When you are investing in a new piano, selecting the best fit for the person playing is important. A commonly posed question is whether to purchase Acoustic or Digital.
One of the most notable differences between the two piano types is the strings. Acoustic Pianos have real hammers that strike the strings and beautifully create the notes and chords. Once played, these strings vibrate and produce Sympathetic Resonance. Digital Pianos on the other hand use advanced technical lasers and sensors to create sound, with the notes and chords reliant on speakers to sustain that sound.
Similarities lie in the range of expressions each piano type is capable of producing. Acoustic Pianos can play a wide range of expressions and rhythms, as can Digital Pianos.
Another main difference is the lifetime expectancy of the piano. Acoustic Pianos are investment pieces, often higher in investment cost and designed to last a lifetime, passed down from generation to generation as family heirlooms with their value holding over time. Families often tell us stories of how a particular Grand Piano has been in the family for three, four, or five generations, and the many happy memories created as the family gathered around the piano at Christmas or Birthday celebrations. Digital Pianos on the other hand are designed to last a maximum range of twenty years and are continuously being replaced by new and more advanced versions. This offers a degree of technical advancement and change in the shape or style of the piano, so it is often a case of whether you are looking for the classic piano or are interested in the latest technologies made possible with a digital piano.
Due to the nature of Acoustic Pianos being generally large, heavy and grand in their style and nature, these soundpieces are generally kept in one place throughout their lifetime. Affected by climatic conditions, Acoustic Pianos are generally kept in a warm and dry room in the home, unable to be transported without great difficulty. Digital Pianos however are very transportable and can be assembled and disassembled as required with relative ease.
Digital Pianos also do not require regular tuning as this is all conducted via a computer, whereas Acoustic Pianos require a professional tuner to tune the piano at least twice a year, ensuring the very finest sound at all times when played by the musician.

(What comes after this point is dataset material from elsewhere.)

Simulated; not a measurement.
{"formula": "TlHg3Cl7", "space_group": "C2/m", "property": "refractive index and optical absorption", "method": {"name": "r²SCAN+rVV10 by independent particles, moved to HSE06's gap, without excitons, local fields, phonons or spin–orbit coupling", "program": "dft", "known_error": "In our tests on 54 crystals with direct gaps over 1.2 eV, it missed the refractive index measured below the gap by 3% on average, while Abbe numbers were about a quarter too high, and absorption near the edge was often only half the measured."}, "notes": ["Local fields would lower the index and the absorption most for light polarised perpendicular to its layers. In our tests on four layered semiconductors, that index less the one within the layers was 0.2 to 0.6 too high, so a large birefringence may be half the real one, and a small one many times too small or of the wrong sign. If p, d or f levels of Tl and Hg form a band edge, spin–orbit coupling mixes them, which can brighten a weak or forbidden transition, though not one that parity forbids, and can shrink the spread between polarisations.", "The onsets share the error of HSE06's gap. In our tests on 150 semiconductors to which it gave 1 to 4 eV, HSE06 missed the measured gap by 0.3 eV on average, and was up to about 1 eV too narrow in ionic ones.", "In our tests on five halides of Tl or Pb, HSE06's gap with the coupling was 0.4 to 1.0 eV narrower than the measured one.", "The remaining notes are on the crystal's structure and ground state.", "Without spin–orbit coupling, the gap in r²SCAN+rVV10 of a halide of Tl or Pb is typically about 10% too narrow."], "values": {"refractive_index_at_long_wavelengths": 2.01, "electronic_permittivity": 4.04, "refractive_index_at_589_nm": 2.07, "refractive_index_at_589_nm_by_polarisation": {"at 40° from a": 1.94, "along b": 2.02, "at 32° from c": 2.24}, "birefringence_at_long_wavelengths": 0.273, "birefringence_at_589_nm": 0.303, "abbe_number": 23, "onset_of_direct_absorption_at_1_per_μm_eV": 3.94, "onset_above_band_gap_eV": 0.75, "onset_of_direct_absorption_at_10_per_μm_eV": 4.38, "direct_absorption_at_589_nm_per_μm": 0, "efficiency_of_an_ideal_solar_cell_0.5_μm_thick_by_direct_absorption_percent": 0.1}, "structure": {"cell": {"a": 8.617, "b": 10.854, "c": 6.304, "beta": 97.46}, "sites": [["Tl", "2a", 0, 0, 0], ["Hg", "2b", 0, 0.5, 0], ["Hg", "4h", 0, 0.2612, 0.5], ["Cl", "2c", 0, 0, 0.5], ["Cl", "4i", 0.3451, 0, 0.2788], ["Cl", "8j", 0.1608, 0.2808, 0.2232]], "relaxed_in": "r²SCAN+rVV10", "starting_structure": "a calculated one from the Alexandria database"}, "ground_state": {"method": "r²SCAN+rVV10", "program": "dft", "energy_above_hull_meV_per_atom": 22, "magnetic_order": "none"}, "notes_on_the_results": {"notes": ["Every transition is moved up by 0.85 eV, which makes the least direct gap 3.82 eV, as in HSE06. The band gap in HSE06 is 3.19 eV, and without phonons nothing is absorbed between the two.", "The transition across r²SCAN+rVV10's least direct gap, at Γ, is weak: its Kane energy 2|p|²/m is 0.08 eV, as a mean over polarisations. The first transition at that point whose mean Kane energy is 1 eV or more lies 0.58 eV higher.", "Some polarisation reaches 1 per μm at 3.89 eV, and at 3.99 eV all of them do, a spread of 0.09 eV. The first polarisation lies along b and the last nearly perpendicular to the bc plane, 90° apart.", "Up to 11 eV, the mean ε₂, smoothed by 0.1 eV, has peaks of 5.6 at 6.7 eV and 5.9 at 7.4 eV.", "Sunlight (AM1.5G) offers 1.1 mA/cm² above the band gap of 3.19 eV, of which a film 500 nm thick on a mirror, with no reflection at its front, absorbs 0.0 by direct transitions. With only the radiative loss of a perfect absorber with that gap, a film's efficiency would be 0.1%. With so indirect a gap a real film also absorbs with a phonon's help, as silicon does, and could be far more efficient."]}, "run_times": {"this_property": ["HSE06 single point with band energies (11 atoms, 36 k-points, bands at 5 k-points): 13 s on 16 vCPUs (AMD EPYC).", "r²SCAN+rVV10 single point with independent-particle optics (11 atoms, 60 k-points, 30-point k-mesh for the optics, 114 bands, k·p interpolation between the k-points): 73 s on 4 vCPUs (Intel Xeon).", "r²SCAN+rVV10 single point with independent-particle optics (11 atoms, 60 k-points, 1 k-point for the optics, 24 empty bands): 31 s on 4 vCPUs (Intel Xeon).", "Together these used 10 vCPU-minutes."]}}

Overall when purchasing a piano, musicians should consider all factors related to their investment. Where the piece will sit in the home, how often it will be played, allocated budget, and overall sound required. If your main priority is staying within a limited budget, then we would suggest investing in a Digital Piano - the leading brand is currently Yamaha. However if you can afford to really invest in a timepiece for yourself and your family, we would highly recommend a high quality Acoustic Piano. For the best of both worlds, we recommend a Yamaha or Kawai Hybrid - commonly referred to as ‘silent’ pianos, these acoustic pianos utilise the features of a digital piano, while allowing flexibility without compromising on the quality.